November 15th, 2018  •  3 minute read

Engaging people you didn’t invite to the branding workshop.

You’ve designed your business’ brand and strategy. You’re filled with confidence, pride and enthusiasm. The flip chart is being flipped at a rate of knots.

“This is what we’re going to look like, and this is where we want to be in 5 years,” you say, smiling at your team.

They stare back, puzzled. And then it comes — the dreaded question.

“Yeah, but why?”

It’s the child who’s learnt her dad doesn’t actually know everything after all. It’s the bloke in the meeting who has all the questions and none of the answers. And it’s the employee who doesn’t understand their company’s new brand strategy or why it’s important.

The truth is, whether your business is a startup, scaleup or an enterprise, brand development is only half the battle. The other challenge is implementation.

Your staff is not only potentially your greatest brand advocates, but they’re also the ones who realise your brand vision day-to-day through their business activities and communications.

But what if your brand strategy was designed behind closed doors amongst key decision makers? How do you onboard everyone else?

Well, a bland email isn’t going to solve anything.

Your staff doesn’t just need to know why they deserve to know.

So, engage them. Think of it as the three Rs.

Rationalise, Reference, Review.

Rationalise is personal

The first step should always involve human interaction, whether that’s a workshop or a presentation.

These work best when delivered by senior management as employees are more likely to feel heard and engaged. Give them the big picture. The collective objective. The process and rationale behind it. And create an open forum for your team to ask questions.

Reference is instructive

The next step involves words on paper. This is when your email comes in, or better still, employee guidelines and staff posters.

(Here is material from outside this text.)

14.461], [-5.321, 0.823, 14.482], [-7.71, 2.306, 14.596], [-17.695, 2.203, 14.697], [-7.803, 5.082, 14.732], [-17.621, 4.765, 14.807], [-0.665, 2.268, 15.482], [-0.73, 4.949, 15.473], [-10.536, 2.214, 15.494], [-10.585, 4.974, 15.478], [-13.312, 2.202, 16.135], [-3.533, 2.258, 16.139], [-13.297, 4.972, 16.212], [-3.463, 5.0, 16.164], [-15.925, 4.986, 16.824], [-6.095, 5.009, 16.765], [-15.98, 2.207, 16.94], [-6.189, 2.257, 16.877], [-18.44, 0.78, 16.98], [-8.64, 0.876, 16.933], [-18.433, 3.562, 17.04], [-8.617, 3.651, 16.915], [-1.579, 3.589, 17.706], [-11.386, 3.6, 17.728], [-1.585, 0.841, 17.664], [-11.386, 0.835, 17.73], [-14.068, 3.589, 18.487], [-4.261, 3.626, 18.438], [-14.06, 0.819, 18.493], [-4.248, 0.835, 18.455], [-16.768, 0.811, 19.234], [-6.972, 0.892, 19.174], [-16.765, 3.565, 19.254], [-6.98, 3.643, 19.188], [-19.231, 4.973, 19.306], [-9.438, 5.024, 19.262], [-19.262, 2.181, 19.342], [-9.461, 2.251, 19.314], [-2.337, 2.208, 20.011], [-12.148, 2.218, 20.044], [-2.329, 4.997, 20.004], [-12.159, 4.988, 20.054], [-14.91, 2.192, 20.79], [-5.098, 2.243, 20.728], [-14.914, 4.969, 20.802], [-5.124, 5.03, 20.738], [-17.594, 4.953, 21.502], [-7.805, 5.053, 21.458], [-17.624, 2.178, 21.546], [-7.813, 2.271, 21.505], [-0.474, 0.793, 21.589], [-10.281, 0.857, 21.584], [-0.469, 3.588, 21.58], [-10.272, 3.643, 21.582], [-3.188, 3.632, 22.261], [-13.014, 3.597, 22.333], [-3.21, 0.808, 22.294], [-13.006, 0.818, 22.356], [-15.699, 3.568, 23.134], [-5.885, 3.673, 23.002], [-15.683, 0.786, 23.135], [-5.896, 0.895, 23.08], [-18.42, 0.749, 23.878], [-8.599, 0.867, 23.884], [-18.429, 3.521, 23.887], [-8.608, 3.629, 23.821], [-1.239, 4.95, 23.915], [-11.049, 5.016, 23.867], [-1.325, 2.188, 23.877], [-11.151, 2.248, 23.934]]}, "structure_relaxed_in_r2scan": {"lattice_angstrom": [[0.0, 5.545, 0.0], [-19.603, 0.0, 0.0], [-3.286, 2.595, 40.588]], "species": ["Ta", "Ta", "Pt", "Pt", "Ta", "Pt", "Pt", "Ta", "Ta", "Ta", "Pt", "Pt", "Pt", "Pt", "Pt", "Pt", "Pt", "Pt", "Si", "Pt", "Pt", "Ge", "Si", "Si", "Si", "Pt", "Pt", "Ge", "Pt", "Si", "Ge", "Ge", "Pt", "Pt", "Ge", "Ge", "Si", "Ge", "Ge", "Ge", "Si", "Si", "Si", "Ge", "Si", "Si", "Si", "Si", "Ge", "Si", "Ge", "Ge", "Ge", "Si", "Ge", "Si", "Si", "Si", "Si", "Si", "Ge", "Ge", "Ge", "Ge", "Ge", "Si", "Si", "Si", "Si", "Si", "Ge", "Ge", "Ge", "Ge", "Ge", "Si", "Si", "Si", "Si", "Si", "Ge", "Ge", "Ge", "Ge", "Ge", "Si", "Si", "Si", "Si", "Si", "Ge", "Ge", "Ge", "Ge", "Ge", "Si", "Si", "Si", "Si", "Si", "Ge", "Ge", "Ge", "Ge", "Ge", "Si", "Si", "Si", "Si", "Si", "Ge", "Ge", "Ge", "Ge", "Ge", "Si", "Si", "Si", "Si", "Si", "Ge", "Ge", "Ge", "Ge", "Ge", "Ge", "Ge", "Si", "Si", "Si", "Ge", "Ge", "Ge", "Si", "Si", "Si", "Si", "Ge", "Ge", "Ge", "Si", "Si", "Ge", "Si", "Ge", "Ge", "Si", "Pt", "Ge", "Si", "Ge", "Ge", "Ge", "Si", "Si", "Si", "Pt", "Pt", "Pt", "Pt", "Pt", "Pt", "Pt", "Pt", "Si", "Pt", "Pt", "Pt", "Pt", "Pt", "Ta", "Ta", "Ta", "Pt", "Ta", "Pt", "Pt", "Pt", "Ta", "Ta", "Pt", "Pt", "Ta", "Ta", "Pt", "Pt", "Pt", "Pt", "Pt", "Pt", "Pt", "Pt", "Pt", "Pt", "Pt", "Pt", "Pt", "Pt", "Pt", "Pt", "Ta", "Ta", "Pt", "Pt", "Ta", "Ta", "Pt", "Pt", "Pt", "Pt", "Ta", "Ta", "Pt", "Pt", "Ta", "Ta", "Pt", "Pt", "Pt", "Pt", "Pt", "Pt", "Pt", "Pt", "Pt", "Pt", "Pt", "Pt", "Pt", "Pt", "Pt", "Pt", "Ta", "Ta", "Pt", "Pt"], "cartesian_positions_angstrom": [[-0.629, 5.193, -16.201], [-10.537, 5.109, -16.021], [-10.458, 2.298, -15.955], [-0.769, 2.344, -15.897], [-13.259, 2.317, -15.283], [-13.315, 5.066, -15.227], [-3.308, 5.521, -15.256], [-3.352, 2.674, -15.211], [-6.189, 5.168, -14.637], [-16.065, 5.042, -14.591], [-18.33, 3.77, -14.526],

These reiterate what employees should have already been told, but get down to the nitty-gritty, like how the organisation handles annual performance reviews.

This part of the onboarding process is the time to create practical handbooks, such as tone of voice instructions and design guidelines. It’s about building reference materials robust enough for existing and new staff members to use when going about their work.

Review is regular

This is arguably the most important phase. It’s the check-in. Away-days and one-to-ones should be used to ensure employees understand their part in delivering the overall brand strategy.

Set objectives with your team that relate back to your organisational objectives. Make sure they understand how they fit into the wider business.

When your employees ask why that brand strategy was chosen, why it’s important, be sure to have the answer. Get them as excited as you are about the business direction and creating a smooth customer experience at every entry point.

Start from the top down. Make sure the senior team can explain the strategy simply, then onboard your managers, and then your other staff. That way, nobody will be left on the fence wondering why or how to achieve your vision for the business.